Hi,
I have nano jetson with jetpack 4.3.
I followed your example of yolov3 and installed onnx2trt package for tensort 6.
I have compiled everything and ran the yolo and it seems to work with ~194 milliseconds per inference (only inference, not including post or pre process).
the issues are:
when I change the onnx_yo_tnesorrt.py script to create engine with 16fp I ran the yolo and got 400 milliseconds per inference
2.when changing the yolov3.cfg to get smaller input then 608- for example 416 I got 604 milliseconds per inference.
is there something I am missing? was this exampled optimized for a specific input size and 32 fp?
Hi,
do you mean running the network in a batch of 5?
20 fps sounds good but I haven’t managed to get inference better than 250 milliseconds with 416 and 16fp.
can you explain what should I change in your example?
so far the things I did:
1.enable fp16 in the create engine
2.change the yolov3.cfg “width” + “height” from 608 to 416
3. change the output shapes to support the new input.
what additional things I need to do in order to get this fps?
Oh, that’s good. I stream frames via an intel realsense and with a yolov3 and OpenCV I reached around 340ms. I enabled fp16, add 416 width/height and enabled jetson clocks. I am not sure how to do your point 3.
Right now I can think of two better ways to improve my result: doing the inference through TensorRT instead of the OpenCV readNet’s and deleting the part where I show the image with the bounding boxes and the image drawing postprocess. That last part costs around 20ms.
And yes, the input of the network would be a batch of 5 images processed at once.
Hi Felipe,
about stage 3- in the sample supplied there are output shapes which influence the network- I have changed them too.
by fp16 I meant floating point 16 bits- as they called it in the SDK of tensor rt.
I guess that your performance will improve a lot if you convert the network to tensorrt.
are you working on nano jetson?
Yes sorry, floating points 16. I don’t expect the performace to improve a lot, just to get slightly better.

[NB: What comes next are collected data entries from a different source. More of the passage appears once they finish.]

First-principles data

A neutral Cd monovacancy in monoclinic Pb2Cd2SnSe5 (C2/m) (30 atoms per supercell, pure elements as reference) was studied in PBEsol, where its formation enthalpy equals 1.1 eV.
A neutral O interstitial in tetragonal YNi12 (I4/mmm) (26 atoms per supercell, pure elements as reference) was studied in PBEsol, where its formation enthalpy equals -2.1 eV.
A neutral Ni-on-Ge antisite defect (site 2 of 4) in monoclinic Pt3Ni5Ge5Si3 (Cm) (32 atoms per supercell, pure elements as reference) was studied in N12 (remark: doubtful: it includes the strain energy of another functional's geometry), where its formation enthalpy equals 1.5 eV.
A neutral S-on-Se antisite defect (site 3 of 3) in monoclinic ordered Hg0.5Zn0.5S0.5Se0.5 (Cm) (48 atoms per supercell, pure elements as reference) was studied in PBEsol, where its formation enthalpy equals -0.2 eV.
Within revTPSS, a neutral Ca monovacancy in 6R-CaSi2 (24-atom supercell, Si-rich conditions) (remark: doubtful: it includes the strain energy of another functional's geometry) is found to have a formation enthalpy of 1.5 eV.
Within HSE06, a neutral Ba vacancy in Ba2TaO4 (I4/mmm) (35-atom cell, from the pure elements) (remark: doubtful: it includes the strain energy of another functional's geometry) is found to have a formation enthalpy of -0.3 eV.
A neutral Ga-on-Sb antisite defect in tetragonal Ga2AlPSb2 (I-4m2) (30 atoms per supercell, pure elements as reference) was studied in LDA (remark: doubtful: it includes the strain energy of another functional's geometry), where its formation enthalpy equals 1.7 eV.
Within PBEsol, a neutral P monovacancy (site 3 of 7) in monoclinic Ga4Al4NP7 (Cm) (32 atoms per supercell, pure elements as reference) is found to have a formation enthalpy of 2.8 eV.
Within LAK, a neutral Cu interstitial in tetragonal MgIn2Se4 (P-42m) (28 atoms per supercell, pure elements as reference) (remark: doubtful: it includes the strain energy of another functional's geometry) is found to have a formation enthalpy of 1.1 eV.
A neutral Hf monovacancy (site 2 of 2) in trigonal HfTaNbN3 (P3m1) (48 atoms per supercell, pure elements as reference) was studied in HSE06 (remark: doubtful: it includes the strain energy of another functional's geometry), where its formation enthalpy equals 1.4 eV.
Within MACE-MPA-0 (machine-learned potential), a neutral Sn monovacancy (site 2 of 2) in a sheet of NbSn3S8 (36 atoms per supercell, pure elements as reference) is found to have a formation enthalpy of 4.7 eV.
Within PBEsol, a neutral Au self-interstitial in tetragonal ordered AuIn0.5Al1.5 (P-4m2) (24 atoms per supercell, pure elements as reference) is found to have a formation enthalpy of 0.7 eV.
A neutral Ag monovacancy (3-fold site) in monoclinic Ag5Hg4P8Cl5 (C2/m) (44 atoms per supercell, pure elements as reference) was studied in r2SCAN, where its formation enthalpy equals 1.3 eV.
A neutral Si-on-Ge antisite (site 1 of 2) in GeSi3C3Sn (P3m1) (48-atom cell, from the pure elements) was studied in SevenNet-l3i5 (machine-learned potential) (remark: doubtful: it relaxed to a cell whose proportions differ from the given one's by over 8%), where its formation enthalpy equals 0.0 eV.
Within rVV10, a neutral Te monovacancy (next to 3 Mo) in orthorhombic ordered W0.25Mo0.75STe (Pmm2) (24 atoms per supercell, pure elements as reference) is found to have a formation enthalpy of 2.5 eV.
A neutral Ga monovacancy (site 5 of 5) in monoclinic InGa5AlSb7 (Cm) (42 atoms per supercell, pure elements as reference) was studied in r2SCAN (remark: doubtful), where its formation enthalpy equals 2.5 eV.
A neutral Nb monovacancy (next to 6 Se) in trigonal NbWS2Se2 (P3m1) (48 atoms per supercell, pure elements as reference) was studied in HSE06 (remark: doubtful: it includes the strain energy of another functional's geometry), where its formation enthalpy equals 4.4 eV.
A neutral V-on-Ti antisite (12-fold site) in TiVCSi (Pmm2) (32-atom cell, from the pure elements) was studied in LDA (remark: doubtful: it includes the strain energy of another functional's geometry), where its formation enthalpy equals 0.5 eV.
Within SevenNet-l3i5 (machine-learned potential), a neutral Y-on-Sc antisite defect (site 2 of 2) in monoclinic YSc3Al2N6 (C2/m) (36 atoms per supercell, pure elements as reference) is found to have a formation enthalpy of 0.7 eV.
A neutral Se-on-S antisite defect (site 3 of 7) in trigonal TaMo3S7Se (P3m1) (48 atoms per supercell, pure elements as reference) was studied in HSE06+D3(BJ) (remark: doubtful: it includes the strain energy of another functional's geometry), where its formation enthalpy equals 0.6 eV.
Within HSE06, a neutral Mn vacancy (site 3 of 4) in Mn7InN2 (P4/mmm) (40-atom cell, from the pure elements) (remark: doubtful: it includes the strain energy of another functional's geometry) is found to have a formation enthalpy of 0.5 eV.
Within r2SCAN, a neutral Re-on-Se antisite (next to 3 Mo) in Mo3ReS4Se4 (Imm2) (24-atom cell, from the pure elements) (remark: doubtful: it includes the strain energy of another functional's geometry) is found to have a formation enthalpy of 6.2 eV.
A neutral Co-on-Ag antisite defect in cubic NbCo4Ag (F-43m) (24 atoms per supercell, pure elements as reference) was studied in r2SCAN+rVV10, where its formation enthalpy equals -0.3 eV.
A neutral Nb monovacancy (site 1 of 5) in tetragonal TaNb14Sb (P4/mmm) (32 atoms per supercell, pure elements as reference) was studied in AM05 (remark: doubtful: it includes the strain energy of another functional's geometry), where its formation enthalpy equals 3.4 eV.
Within LAK, a neutral B vacancy in Li2BF5 (I41/amd) (32-atom cell, from the pure elements) (remark: doubtful: it includes the strain energy of another functional's geometry) is found to have a formation enthalpy of 14.7 eV.
A neutral Rb monovacancy in tetragonal Rb2KMnF6 (I4/m) (30 atoms per supercell, pure elements as reference) was studied in r2SCAN+rVV10 (remark: doubtful: it includes the strain energy of another functional's geometry), where its formation enthalpy equals 4.1 eV.
Within r2SCAN, a neutral Al interstitial in In2AlSb3 (Pmmn) (24-atom cell, from the pure elements) (remark: doubtful: it includes the strain energy of another functional's geometry) is found to have a formation enthalpy of 1.2 eV.
A neutral Al monovacancy (12-fold site) in monoclinic V2Al3 (C2/m) (30-atom supercell, V-rich conditions) was studied in PET-OMAD-S (machine-learned potential), where its formation enthalpy equals 2.0 eV.
A neutral In monovacancy (site 2 of 5) in monoclinic ordered In0.625Al0.375As (Cm) (32 atoms per supercell, pure elements as reference) was studied in mBEEF (remark: doubtful: it includes the strain energy of another functional's geometry), where its formation enthalpy equals 3.6 eV.
A neutral Te vacancy (next to 3 Mo) in WMoSe2Te2 (Pmm2) (24-atom cell, from the pure elements) was studied in SOGGA (remark: doubtful: it includes the strain energy of another functional's geometry), where its formation enthalpy equals 3.1 eV.
Within HSE06, a neutral C monovacancy (site 1 of 2) in monoclinic Zr8C3N2 (C2/m) (26 atoms per supercell, pure elements as reference) (remark: doubtful: it includes the strain energy of another functional's geometry) is found to have a formation enthalpy of 2.7 eV.
Within optPBE-vdW, a neutral S vacancy (site 6 of 7) in In2Sn3S7 (P21/m) (48-atom cell, from the pure elements) (remark: doubtful: it includes the strain energy of another functional's geometry) is found to have a formation enthalpy of 1.6 eV.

Actually I am trying to do it in C++ and its kinda tricky.
Hopefully I will test it son on my jetson nano.
Hi,
I have tried to run your example with batch size of 2 but the run time is twice more than with one image- is this expected? no optimization for bigger batch size?
Please noticed that batchsize=2 indicates to inference two image per TensorRT call.
In general, it should be 2x execution time since the job is twice.
But there is usually some gain for a large batch size but should be layer-dependent.
Please check if you set the source and streammux component with the same batch value first.